Astronomers last year spotted a star leaving the Milky Way Galaxy. Later one or two more were detected. And today, researchers announced the discovery of yet two more outbound stars.
With so many outcasts on record, astronomers now see them as a new class of astronomical object, intergalactic stars exiled from their home galaxies.
The two newfound exiles are racing out of the galaxy at more than a million miles an hour, fast enough that the galaxy’s gravity will never reel them back in.
"These stars literally are castaways," said Warren Brown of the Harvard-Smithsonian Center for Astrophysics. "They have been thrown out of their home galaxy and set adrift in an ocean of intergalactic space."

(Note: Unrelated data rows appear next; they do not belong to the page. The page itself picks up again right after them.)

Output of a DFT surrogate

gallium antimonide (110) contacted by ZrNi was studied in ML-DFT-r2SCAN, where its interfacial energy equals 0.1 J/m². the aluminum antimonide/AlₓGa₁₋ₓSb (x = 0.125) interface on a (001) AlAs₀.₁₈₇₅Sb₀.₈₁₂₅ substrate was studied in ML-HSE06 with spin–orbit coupling (remark: this method failed a lab check), where its electron barrier from AlSb into Al₀.₁₂₅Ga₀.₈₇₅Sb equals -0.3 eV. La₅Sb₂Te₂ in Cmce was studied in ML-r²SCAN+rVV10, where its modulus of elasticity in shear equals 26 GPa. Within ML-r²SCAN+rVV10, monolayer TiS3 on TaSe2 is found to have an unrelaxed work of separation W_sep of 0.3 J/m². YCu₃Ti₄O₁₂ in Im3̄ was studied in ML-DFT-r2SCAN, where its E_form equals -2.7 eV per atom. Within ML-DFT-r2SCAN, the (1 0 0) facet of AgHgVO₄ in C2/c is found to have a surface energy γ of 0.4 J/m². The Hᵢ defect in Mg₃HgO₄ in Cmmm was studied in ML-DFT-HSE06 (remark: further charges may be stable), where its (0/+) charge transition level above the VBM equals 2.1 eV. Within ML-r²SCAN+rVV10, cubic aluminum(111) grown on orthorhombic Nb₅B₆(010) (remark: this method failed a lab check) is found to have a work of separation per unit area of 4.1 J/m². Within ML-r²SCAN+rVV10 with HSE06 band edges, tungsten(110) [Pm3̄n] deposited on cubic lead titanate (100) (remark: this method failed a lab check) is found to have an n-type Schottky barrier of 0.3 eV. Within ML-RPBE, the (0 0 1) facet of K₁₀Zn₂SCl₁₂ in I4/mcm is found to have a DFT-RPBE CO adsorption energy of -0.1 eV. Within ML-r²SCAN+rVV10, Tl3CaCd2Cl9 in P-3m1 is found to have a hole effective mass m_p* of 1.7 mₑ. Within ML-r²SCAN+rVV10, AcSeBr in Pnma is found to have an E_form of -2.4 eV per atom. Within ML-r²SCAN+rVV10, Ca₆O₅S in C2/m is found to have an electron band mass of 0.6 mₑ. Within ML-r²SCAN+rVV10 with HSE06 band edges, the hexagonal MgMoN₂(101̄4)/silicon carbide (110) [F4̄3m] heterointerface is found to have a hole barrier from MgMoN₂ into SiC of 1.7 eV. the β-(InₓGa₁₋ₓ)₂O₃ (x = 0.125)/β-Al₀.₇₅In₀.₅Ga₀.₇₅O₃ interface on a (2̄01) β-Al₀.₅In₀.₂₅Ga₁.₂₅O₃ substrate was studied in an ML model of a dielectric-dependent hybrid with spin–orbit coupling (remark: this method failed a lab check), where its hole barrier from β-In₀.₂₅Ga₁.₇₅O₃ into β-Al₀.₇₅In₀.₅Ga₀.₇₅O₃ equals -0.1 eV. Within ML-HSE06 with spin–orbit coupling, the In₀.₅Ga₀.₅As₀.₁₈₇₅P₀.₈₁₂₅/In₀.₁₂₅Al₀.₇₅Ga₀.₁₂₅Sb interface on a (001) InP substrate (remark: this method failed a lab check) is found to have a hole barrier from In₀.₅Ga₀.₅As₀.₁₈₇₅P₀.₈₁₂₅ into In₀.₁₂₅Al₀.₇₅Ga₀.₁₂₅Sb of -0.8 eV. Within ML-r²SCAN+rVV10, F-43m CdTe(100) on Fm-3m Be2C(111) (remark: this method failed a lab check) is found to have a work of separation per unit area of 0.4 J/m². The (0 0 1) facet of ZrNbSi in Pnma was studied in ML-DFT (LDA), where its surface energy γ equals 2.6 J/m². Within ML-DFT-r2SCAN, Ca₁₂Bi₈Ge₁₁SiO₄₈ in I4̄ is found to have an estimated E_g of 3.5 eV. Within an ML model of the study of adsorption in HSE06 (starting from r²SCAN's structures), the (0001) facet of Sc₂CCu in P6₃/mmc is found to have a ΔE_ads(H₂O) at the HSE06 level of -1.0 eV. Within ML-DFT-HSE06, V3(O2)F13 in Pnma is found to have an estimated E_g of 3.4 eV. NiAl(PO₄)₂ in P2₁/m was studied in ML-r²SCAN+U, where its modulus of elasticity in shear equals 55 GPa. Au2Cd3P10 in R3m was studied in ML-DFT-r2SCAN, where its electron band mass equals 0.23 mₑ. Within ML-DFT-r2SCAN, the (110) surface of MnPd in P4/mmm is found to have an electron work function of 4.2 eV. cubic FeCo(110) deposited on scandium phosphide (111)A [F4̄3m], coincidence cell 2 was studied in ML-r²SCAN+rVV10 with HSE06 band edges (remark: this method failed a lab check), where its n-type Schottky barrier equals 0.7 eV. Within ML-r²SCAN+rVV10, the (1 0 2̄) facet of CaAl(HSbO₄)(SbO₄)·2H₂O in P2₁ is found to have a surface energy γ of 1.0 J/m². Within ML-r²SCAN+rVV10, the V_Ba⁰ defect in Ba₄Ag₃Cu in Pmm2 (in the barium-rich limit) is found to have a ΔE_f of 1.7 eV. Within ML-DFT-r2SCAN, Co₆Ni₆GeAu₆ in Im3̄ is found to have a bulk modulus B_0 of 176 GPa. Hf₂Cr₂CuAgS₈ in P1̄ was studied in ML-DFT-HSE06, where its estimated E_g equals 1.2 eV. Within ML-r²SCAN+rVV10, the potassium(110)–zinc metatitanate (101̄4) interface (remark: this method failed a lab check) is found to have an interface separation energy of 0.8 J/m². single-layer hafnium disulfide contacted by CuZn(110) was studied in ML-r²SCAN+rVV10 with HSE06 band edges (remark: this method failed a lab check), where its n-type Schottky barrier equals 0.3 eV. Within ML-r²SCAN and r²SCAN+rVV10, Ra2LaInSe5 in Cmc21 is found to have a static dielectric constant κ of 14.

ML-r²SCAN+rVV10 gives Cu<sub>3</sub>Au(111) on a C49-structured TiSi<sub>2</sub>(001) substrate (remark: this method failed a lab check) an interfacial work of separation of 2.85 J/m².

ML-r²SCAN+rVV10 predicts that Ga(010) on KCl(001) (rock salt structure) (remark: this method failed a lab check) has an interfacial work of separation of 0.19 J/m².

ML-r²SCAN+rVV10 gives AgMg(110) on a baddeleyite-structured ZrO<sub>2</sub>(−111) substrate (remark: this method failed a lab check) an interfacial work of separation of 1.09 J/m².

ML-r²SCAN+rVV10 gives CoAl(110) on Y2SiO5(−111) (X2 oxyorthosilicate structure) (remark: this method failed a lab check) an interfacial work of separation of 1.19 J/m².

ML-r²SCAN+rVV10 gives La(001) on ZrO2(210) (polar orthorhombic hafnia structure) (remark: this method failed a lab check) an interfacial work of separation of 1.73 J/m².

ML-r²SCAN+rVV10 predicts that Tl(0001) on PtSi(111) (MnP structure) (remark: this method failed a lab check) has an interfacial work of separation of 1.44 J/m².

ML-r²SCAN+rVV10 predicts that Ce(001) on a ZnO(10−10) substrate (remark: this method failed a lab check) has an interfacial work of separation of 2.38 J/m².

ML-r²SCAN+rVV10 predicts that Cr(110) on a CdF<sub>2</sub>(111) substrate (remark: this method failed a lab check) has an interfacial work of separation of 1.64 J/m².

ML-r²SCAN+rVV10 gives Pd(001) on TaN(11−20) (ε-TaN structure) (remark: this method failed a lab check) an interfacial work of separation of 2.69 J/m².

ML-r²SCAN+rVV10 predicts that Ga(010) on a Ta<sub>2</sub>Si(101) substrate (remark: this method failed a lab check) has an interfacial work of separation of 3.07 J/m².

ML-r²SCAN+rVV10 gives Pd(111) on a MoO<sub>2</sub>(−101) substrate (remark: this method failed a lab check) an interfacial work of separation of 1.37 J/m².

ML-r²SCAN+rVV10 predicts that CuZn(110) on a KTaO<sub>3</sub>(110) substrate (remark: this method failed a lab check) has an interfacial work of separation of 0.73 J/m².

ML-r²SCAN+rVV10 predicts that RuAl(110) on a WO<sub>2</sub>(100) substrate (remark: this method failed a lab check) has an interfacial work of separation of 2.19 J/m².

ML-r²SCAN+rVV10 gives Sc(0001) on YF3(010) (β-YF3 structure) (remark: this method failed a lab check) an interfacial work of separation of 0.93 J/m².

ML-r²SCAN+rVV10 predicts that W(110) on a SnO(001) substrate (remark: this method failed a lab check) has an interfacial work of separation of 1.85 J/m².

ML-r²SCAN+rVV10 predicts that Ru(0001) on a VSi<sub>2</sub>(11−21) substrate (remark: this method failed a lab check) has an interfacial work of separation of 4.76 J/m².

ML-r²SCAN+rVV10 gives Mo(110) on a corundum-structured In<sub>2</sub>O<sub>3</sub>(11−20) substrate (remark: this method failed a lab check) an interfacial work of separation of 3.19 J/m².

ML-r²SCAN+rVV10 predicts that Au(111) on a MgF<sub>2</sub>(100) substrate (remark: this method failed a lab check) has an interfacial work of separation of 0.29 J/m².

ML-r²SCAN+rVV10 predicts that Be(0001) on an ε-TaN-structured TaN(10−11) substrate (remark: this method failed a lab check) has an interfacial work of separation of 2.87 J/m².

ML-r²SCAN+rVV10 predicts that CuZn(110) on NaCl(110) (rock salt structure) (remark: this method failed a lab check) has an interfacial work of separation of 0.42 J/m².

ML-r²SCAN+rVV10 gives Pb(001) on a Ti-terminated Ti<sub>2</sub>SnC(0001) substrate (remark: this method failed a lab check) an interfacial work of separation of 2.67 J/m².

ML-r²SCAN+rVV10 predicts that Cr(110) on Sn-ended CaSnO3(010) (orthorhombic perovskite structure) (remark: this method failed a lab check) has an interfacial work of separation of 3.23 J/m².

ML-r²SCAN+rVV10 gives Nb(110) on KBr(110) (rock salt structure) (remark: this method failed a lab check) an interfacial work of separation of 0.54 J/m².

ML-r²SCAN+rVV10 gives La(001) on a BaSO<sub>4</sub>(001) substrate (remark: this method failed a lab check) an interfacial work of separation of 0.68 J/m².

ML-r²SCAN+rVV10 predicts that Cu(001) on Mo-ended MoC(0001) (tungsten carbide structure) (remark: this method failed a lab check) has an interfacial work of separation of 4.02 J/m².

ML-r²SCAN+rVV10 predicts that Pt(111) on a NiSi<sub>2</sub>(111) substrate (remark: this method failed a lab check) has an interfacial work of separation of 4.01 J/m².

ML-r²SCAN+rVV10 predicts that Ca(111) on a BeO(10−10) substrate (remark: this method failed a lab check) has an interfacial work of separation of 0.68 J/m².

ML-r²SCAN+rVV10 gives Sn(100) on TiSi2(111) (C54 structure) (remark: this method failed a lab check) an interfacial work of separation of 1.22 J/m².

ML-r²SCAN+rVV10 gives NiAl(110) on a V-terminated SrVO<sub>3</sub>(001) substrate (remark: this method failed a lab check) an interfacial work of separation of 1.62 J/m².

ML-r²SCAN+rVV10 gives Pb(111) on a N-terminated MoN(11−20) substrate (remark: this method failed a lab check) an interfacial work of separation of 0.64 J/m².

ML-r²SCAN+rVV10 gives CuPd(110) on a Sn-terminated Zr<sub>2</sub>SnC(0001) substrate (remark: this method failed a lab check) an interfacial work of separation of 3.16 J/m².

ML-r²SCAN+rVV10 predicts that Sr(111) on a Mo-terminated MoC(0001) substrate (remark: this method failed a lab check) has an interfacial work of separation of 1.89 J/m².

According to ML-r²SCAN, Ba3Zn3Ni8Sb4P3 [R-3m] has a plasma frequency of 3.03 eV.

At the ML-r²SCAN level, α-Ga2O3(0001) contacted by Zr3Cu4Si2 shows an interface energy of -3.09 J/m².

According to ML-r2SCANh, Y4Sc2Ta4Ge5 [P21] has a formation energy of -0.70 eV/atom.

According to ML-r2SCAN with hybrid band edges, an Al2Mg2O5 gate dielectric on indium phosphide (remark: a learned potential made the glass; this method failed a lab check) has an electron barrier of 2.51 eV.

At the ML-r2SCAN+rVV10 level, osmium(0001) in contact with dinickel silicide (210) (Co2Si structure) (remark: this method failed a lab check) shows a work of separation of 4.68 J/m².

According to ML-GGA-PBEsol, Zn8Ge [I4/mmm] has a phonon-limited resistivity at 300 K of 7.2 μΩ cm.

According to ML-r²SCAN, amorphous Si59Mg41 oxynitride with 39% N (remark: a learned potential made the glass) has a formation energy of -2.15 eV/atom.

According to ML-HSE06+SOC, the GaAs0.5P0.5/Si0.5Ge0.5 interface, strained to Ge (001) (remark: this method failed a lab check) has an electron barrier from the first layer into the second of -0.46 eV.

At the ML-r²SCAN level, Ba3Ca2AlV4BiO18 [P21] (remark: without LO-TO splitting) shows a highest zone-center phonon frequency of 945 cm-1.

According to ML-r2SCAN+rVV10, IOF3 [P212121] has a shear modulus of 12.8 GPa.

According to ML-r2SCAN+rVV10 with HSE06 band edges, PdCu3(111)/potassium telluride (111) (remark: this method failed a lab check) has an electron barrier of 0.51 eV.

At the ML-r2SCAN+rVV10 with HSE06 band edges level, dicobalt boride (101)/yttrium orthosilicate (11-1) (remark: this method failed a lab check) shows an electron barrier of 2.54 eV.

At the ML-r²SCAN level, the (10-11) surface of Ga2Zn5 [P63/mmc] shows a surface energy of 0.65 J/m2.

At the ML-r2SCAN with HSE06 band edges level, bromine at the oxygen position (Br_{O}) in LaV3O9 [P21/m] (in the growth limit that most favours this defect) (remark: further charges may be stable) shows a formation energy with Fermi level in mid gap of 1.16 eV.

According to ML-r2SCAN+rVV10 with HSE06 band edges, silver(111)/bismuth oxytelluride (101), coincidence cell 3 (remark: this method failed a lab check) has an electron barrier of -0.50 eV.

At the ML-r2SCAN+rVV10 level, K6PdI4 [R-3c] shows a shear modulus of 6.5 GPa.

At the ML-r²SCAN level, Ta3V3Pt2 [P6/mmm] shows a bulk modulus of 232 GPa.

According to ML-HSE06+SOC, GaSb/In0.0625Al0.375Ga0.5625As0.1875Sb0.8125 on GaSb(001) (remark: this method failed a lab check) has a hole barrier from the first layer into the second of 0.22 eV.

According to ML-r²SCAN, Br in Cu at 500 K has a free energy of segregation to grain boundaries of -1.15 eV.

According to ML-r²SCAN, the (110) facet of SrMgPtO4 [Pnma] has an ionization energy of 4.10 eV.

At the ML-r2SCAN+rVV10 level, C5H6AgNO3 [P21] shows a formation energy of -0.39 eV/atom.

At the ML-HSE level, Ge12H8I2N2O2Ru [Pc] shows a predicted band gap of 1.79 eV.

At the ML-r2SCAN with HSE06 band edges level, SiGe(110) contacted by nickel antimonide (remark: this method failed a lab check) shows an electron barrier of 0.73 eV.

According to ML-r²SCAN, amorphous SiO2-Nb2O5-P2O5 (molar ratio 83.7:9.3:7) (remark: a learned potential made the glass) has a static dielectric constant of 5.14.

According to ML-r²SCAN, LaSnF7 [I-4] (at 300 kelvin) has an isotopically pure lattice thermal conductivity of 1.41 W/(m K).

According to ML-HSE, the (010) facet of MgZnO2 [Pna21] (from the bulk band edges) has an ionization energy of 7.09 eV.

At the ML-r²SCAN level, GeAs2Te4 [P-1] (temperature: 300) shows a mean lattice thermal conductivity with one isotope of each element at 300 K by the Boltzmann equation in r2SCAN of 0.79 W/(m K).

According to ML-GW (G0W0@r2SCAN), Bi4MgS7 [Cm] has a predicted band gap of 1.61 eV.

According to ML-RPBE, the (0001) facet of ScZrCS [P-3m1] has an adsorption energy of OH by RPBE of -2.03 eV.

According to an ML model of a dielectric-dependent hybrid+SOC, the β-Al0.75Ga1.25O3/β-AlIn0.5Ga0.5O3 interface, strained to β-Al0.75In0.5Ga0.75O3 (010) (remark: this method failed a lab check) has a hole barrier from the first layer into the second of 0.12 eV.

According to ML-r2SCAN+rVV10, Na(BF4)F2 [C2/m] has a predicted band gap of 3.55 eV.

At the ML-r2SCAN0 level, Al4Si3O12 [I4122] shows an electronic permittivity of 2.65.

Brown told SPACE.com that the same thing likely occurs in other galaxies, so intergalactic space is probably filled with wanderers.
Lots of them
Brown’s team found the first outcast last year. Two other intergalactic vagabonds were spotted by European astronomers; one of those may have come from another nearby galaxy called the Large Magellanic Cloud.
There might be a thousand Milky Way exiles-to-be lurking inside the galaxy and on outbound tracks. The galaxy contains about 100 billion stars, so finding the outcasts is no easy task. Knowing what to look for is the key.
To leave the galaxy, a star must somehow be accelerated outward. Here’s what astronomers figure can happen: A two-star system, called a binary, rounds the center of the galaxy where it is tugged apart by the tremendous gravity of the central supermassive black hole. One of the stars is captured, while the other is shot outward as if from a slingshot.
The scenario has been modeled on a computer. Finding the fast-moving stars is evidence that it actually happens.